* **PROBLEM DETAILS**:
Please answer these from the post about ranking restaurants for three friends, which comes before the items:
(a) What does an InterestRank of 1 indicate?
(b) Which restaurant does Cathy rank 1, and what is its cuisine?
(c) At most how many restaurants with the same cuisine type may be recommended to each friend?

I have a data frame that contains the names of 3 friends and 10 restaurants that are ranked 1-10 (where Rank 1 indicates most likely to be interested, while rank 10 means least likely to be interested) as InterestRank for each friend. The Data frame contains attributes of restaurants too like Cost, Cuisine and Alcohol served or not. The Data frame looks like following:
FriendName,Restaurant,InterestRank,Cuisine,Cost,Alcohol
Amy,R2,1,French,$$,No
Ben,R2,3,French,$$,No
Cathy,R2,8,French,$$,No
Amy,R1,2,French,$$$,Yes
Ben,R1,9,French,$$$,Yes
Cathy,R1,5,French,$$$,Yes
Amy,R4,3,French,$$$,Yes
Ben,R4,5,French,$$$,Yes
Cathy,R4,10,French,$$$,Yes
Amy,R3,4,French,$$,Yes
Ben,R3,10,French,$$,Yes
Cathy,R3,6,French,$$,Yes
Amy,R10,5,Mexican,$$$,Yes
Ben,R10,6,Mexican,$$$,Yes
Cathy,R10,7,Mexican,$$$,Yes
Amy,R7,6,Japanese,$$,Yes
Ben,R7,1,Japanese,$$,Yes
Cathy,R7,9,Japanese,$$,Yes
Amy,R6,7,Japanese,$,No
Ben,R6,8,Japanese,$,No
Cathy,R6,3,Japanese,$,No
Amy,R8,8,Mexican,$$,No
Ben,R8,4,Mexican,$$,No
Cathy,R8,2,Mexican,$$,No
Amy,R5,9,Japanese,$$,No
Ben,R5,2,Japanese,$$,No
Cathy,R5,1,Japanese,$$,No
Amy,R9,10,Mexican,$$,No
Ben,R9,7,Mexican,$$,No
Cathy,R9,4,Mexican,$$,No
I want to recommend the top 4 restaurants to each friend according to their InterestRank as well as a condition that no more than 2 restaurants with the same cuisine type will be recommended to each of them. How to achieve this in a Pythonic way?

* **GIVEN ENTRIES**:
DFT results

Q: What does r²SCAN give for huntite-type YAl$_3$(BO$_3$)$_4$ (at 600 K)?
A: The cubic forces at classical thermal displacements percent of harmonic is 16, the four phonon percent of heat carrying phonons scattering is 14 and the tunnelling percent of conductivity is 21.

Task: estimate the r2SCAN+U result for CoSnF$_6$ (space group R$\bar{3}$) (at 600 K).
Answer: cubic forces at classical thermal displacements percent of harmonic 27, four phonon percent of heat carrying phonons scattering 25 and tunnelling percent of conductivity 19

Task: estimate the r2SCAN+rVV10 result for Ba3Se2S (space group P-3m1) (at 300 K).
Answer: cubic forces at classical thermal displacements percent of harmonic 20, four phonon percent of heat carrying phonons scattering 10 and tunnelling percent of conductivity 2

Q: What does r²SCAN give for SrSnSiO5 (space group C2/c) (at 600 K)?
A: The cubic forces at classical thermal displacements percent of harmonic is 20, the four phonon percent of heat carrying phonons scattering is 21 and the tunnelling percent of conductivity is 35.

Q: What does r2SCAN+rVV10 give for AgSn$_2$As$_3$ (space group Cc) (at 300 K)?
A: The cubic forces at classical thermal displacements percent of harmonic is 20 and the four phonon percent of heat carrying phonons scattering is 23.

Task: estimate the r2SCAN+rVV10 result for defect chalcopyrite ZnIn$_2$Te$_4$ (at 300 K).
Answer: cubic forces at classical thermal displacements percent of harmonic 20, four phonon percent of heat carrying phonons scattering 10 and tunnelling percent of conductivity 1

Task: estimate the r²SCAN result for orthorhombic LiGaS$_2$ (at 600 K).
Answer: cubic forces at classical thermal displacements percent of harmonic 28, four phonon percent of heat carrying phonons scattering 19 and tunnelling percent of conductivity 4

Task: estimate the r2SCAN+rVV10 result for Ge$_2$Sb$_2$Se$_5$ (space group P$\bar{3}$m1) (at 300 K).
Answer: cubic forces at classical thermal displacements percent of harmonic 19, four phonon percent of heat carrying phonons scattering 10 and tunnelling percent of conductivity 12

Q: What does r²SCAN give for MgS (space group R3m) (at 300 K)?
A: The cubic forces at classical thermal displacements percent of harmonic is 21, the four phonon percent of heat carrying phonons scattering is 13 and the tunnelling percent of conductivity is 1.

Task: estimate the r²SCAN result for YScS$_3$ (space group Pnma) (at 300 K).
Answer: cubic forces at classical thermal displacements percent of harmonic 16, four phonon percent of heat carrying phonons scattering 9 and tunnelling percent of conductivity 14

Q: What does r²SCAN give for NaEr(PO$_4$)F (space group C2/m) (at 300 K)?
A: The cubic forces at classical thermal displacements percent of harmonic is 13, the four phonon percent of heat carrying phonons scattering is 22 and the tunnelling percent of conductivity is 20.

Task: estimate the r2SCAN+rVV10 result for CsPr$_2$Ag$_3$Te$_5$ (space group Cmcm) (at 300 K).
Answer: cubic forces at classical thermal displacements percent of harmonic 24, four phonon percent of heat carrying phonons scattering 11 and tunnelling percent of conductivity 23

Task: estimate the r²SCAN result for Sr$_5$Ga$_2$N$_4$ (space group Cmce) (at 600 K).
Answer: cubic forces at classical thermal displacements percent of harmonic 30, four phonon percent of heat carrying phonons scattering 17 and tunnelling percent of conductivity 20

Task: estimate the r²SCAN result for BeGeAs2 (space group I-42d) (at 600 K).
Answer: cubic forces at classical thermal displacements percent of harmonic 21, four phonon percent of heat carrying phonons scattering 13 and tunnelling percent of conductivity 1

Q: What does r²SCAN give for K$_2$Nd$_2$IrO$_7$ (space group R$\bar{3}$c) (at 300 K)?
A: The cubic forces at classical thermal displacements percent of harmonic is 16, the four phonon percent of heat carrying phonons scattering is 12 and the tunnelling percent of conductivity is 11.

Task: estimate the r²SCAN result for SrCu2GeSe4 (space group Ama2) (at 300 K).
Answer: cubic forces at classical thermal displacements percent of harmonic 21, four phonon percent of heat carrying phonons scattering 7 and tunnelling percent of conductivity 15

Q: What does r²SCAN give for pyrite-type PdN$_2$ (at 300 K)?
A: The cubic forces at classical thermal displacements percent of harmonic is 20, the four phonon percent of heat carrying phonons scattering is 10 and the tunnelling percent of conductivity is 2.

Q: What does r2SCAN+rVV10 give for PtSnSe$_4$ (space group P2/m) (at 300 K)?
A: The cubic forces at classical thermal displacements percent of harmonic is 15, the four phonon percent of heat carrying phonons scattering is 4 and the tunnelling percent of conductivity is 0.00.

Task: estimate the r2SCAN+rVV10 result for Cu(IO$_3$)$_2$·2H$_2$O (space group P2$_1$/c) (at 300 K).
Answer: cubic forces at classical thermal displacements percent of harmonic 19, four phonon percent of heat carrying phonons scattering 10 and tunnelling percent of conductivity 17

Task: estimate the r2SCAN+U result for VO$_2$(A) (space group P4/ncc) (at 300 K).
Answer: cubic forces at classical thermal displacements percent of harmonic 16 and four phonon percent of heat carrying phonons scattering 5

Q: What does r2SCAN+rVV10 give for AgMg2GaTe4 (space group I-42m) (at 300 K)?
A: The cubic forces at classical thermal displacements percent of harmonic is 22, the four phonon percent of heat carrying phonons scattering is 23 and the tunnelling percent of conductivity is 3.

Task: estimate the r²SCAN result for Al$_2$CS (space group I$\bar{4}$2d) (at 300 K).
Answer: cubic forces at classical thermal displacements percent of harmonic 14, four phonon percent of heat carrying phonons scattering 5 and tunnelling percent of conductivity 0.00

Q: What does r2SCAN+rVV10 give for Rb$_4$La$_3$YS$_8$ (space group R$\bar{3}$m) (at 300 K)?
A: The cubic forces at classical thermal displacements percent of harmonic is 19 and the four phonon percent of heat carrying phonons scattering is 7.

Task: estimate the r2SCAN+rVV10 result for spinel Dy$_2$CdS$_4$ (at 300 K).
Answer: cubic forces at classical thermal displacements percent of harmonic 20, four phonon percent of heat carrying phonons scattering 11 and tunnelling percent of conductivity 3

Task: estimate the r2SCAN+U result for MnNb$_4$O$_{12}$ (space group P1) (at 600 K).
Answer: cubic forces at classical thermal displacements percent of harmonic 20, four phonon percent of heat carrying phonons scattering 12 and tunnelling percent of conductivity 28

Task: estimate the r²SCAN result for CaBi2SnO8 (space group Cmmm) (at 600 K).
Answer: cubic forces at classical thermal displacements percent of harmonic 22, four phonon percent of heat carrying phonons scattering 15 and tunnelling percent of conductivity 8

Q: What does r²SCAN give for stannite CZGS (space group I-42m) (T/K = 300)?
A: The cubic forces at classical thermal displacements percent of harmonic is 21, the four phonon percent of heat carrying phonons scattering is 15 and the tunnelling percent of conductivity is 2.

Task: estimate the r²SCAN result for zircon-type ScPO$_4$ (space group I4$_1$/amd) (at 600 K).
Answer: cubic forces at classical thermal displacements percent of harmonic 18, four phonon percent of heat carrying phonons scattering 13 and tunnelling percent of conductivity 10

Task: estimate the r²SCAN result for Cu$_4$In$_3$AlSe$_8$ (space group P1) (at 300 K).
Answer: cubic forces at classical thermal displacements percent of harmonic 22, four phonon percent of heat carrying phonons scattering 16 and tunnelling percent of conductivity 3

Task: estimate the r²SCAN result for fluoborite (Mg$_3$(BO$_3$)F$_3$) (at 300 K).
Answer: cubic forces at classical thermal displacements percent of harmonic 15, four phonon percent of heat carrying phonons scattering 6 and tunnelling percent of conductivity 4

Q: What does r²SCAN give for LiLaTiO$_4$ (space group P4/nmm) (at 300 K)?
A: The cubic forces at classical thermal displacements percent of harmonic is 14, the four phonon percent of heat carrying phonons scattering is 9 and the tunnelling percent of conductivity is 12.

Q: What does r²SCAN give for orthorhombic Fe3B (space group Pnma) (at 300 K)?
A: The cubic forces at classical thermal displacements percent of harmonic is 14, the four phonon percent of heat carrying phonons scattering is 7 and the tunnelling percent of conductivity is 2.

{"formula": "hydroxylated monoclinic HfO2(-111), with 2.3 terminal OH and 2.3 bridging OH per nm²", "case": "surface Hf atom (bonded to 6 O and H; 1.6 Å below the adsorbate-free surface's top heavy atom) beside the adsorbed product of the step O-Hf(NMe2)3* → O-HfH(NMe2)2* + MeN=CH2 (earlier: Hf(NMe2)4 binds at O-H and loses NMe2 as HNMe2), coverage 0.76 per nm²", "xc": "r2SCAN ΔSCF on r2SCAN+rVV10 geometries", "remark": "its lab check passed, but had no case like this; its calibration, in a metal, may not carry over; the product may have lower forms; less sure for a transition metal in a compound", "core-level Hf 4f7/2 binding energy (from the vacuum level of the adsorbate-free surface, calibrated to one measured line) [eV]": 21.33}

* **ANSWER SPACE**:
(a) Most likely to be interested.
(b) R5, which is Japanese.
(c) 2.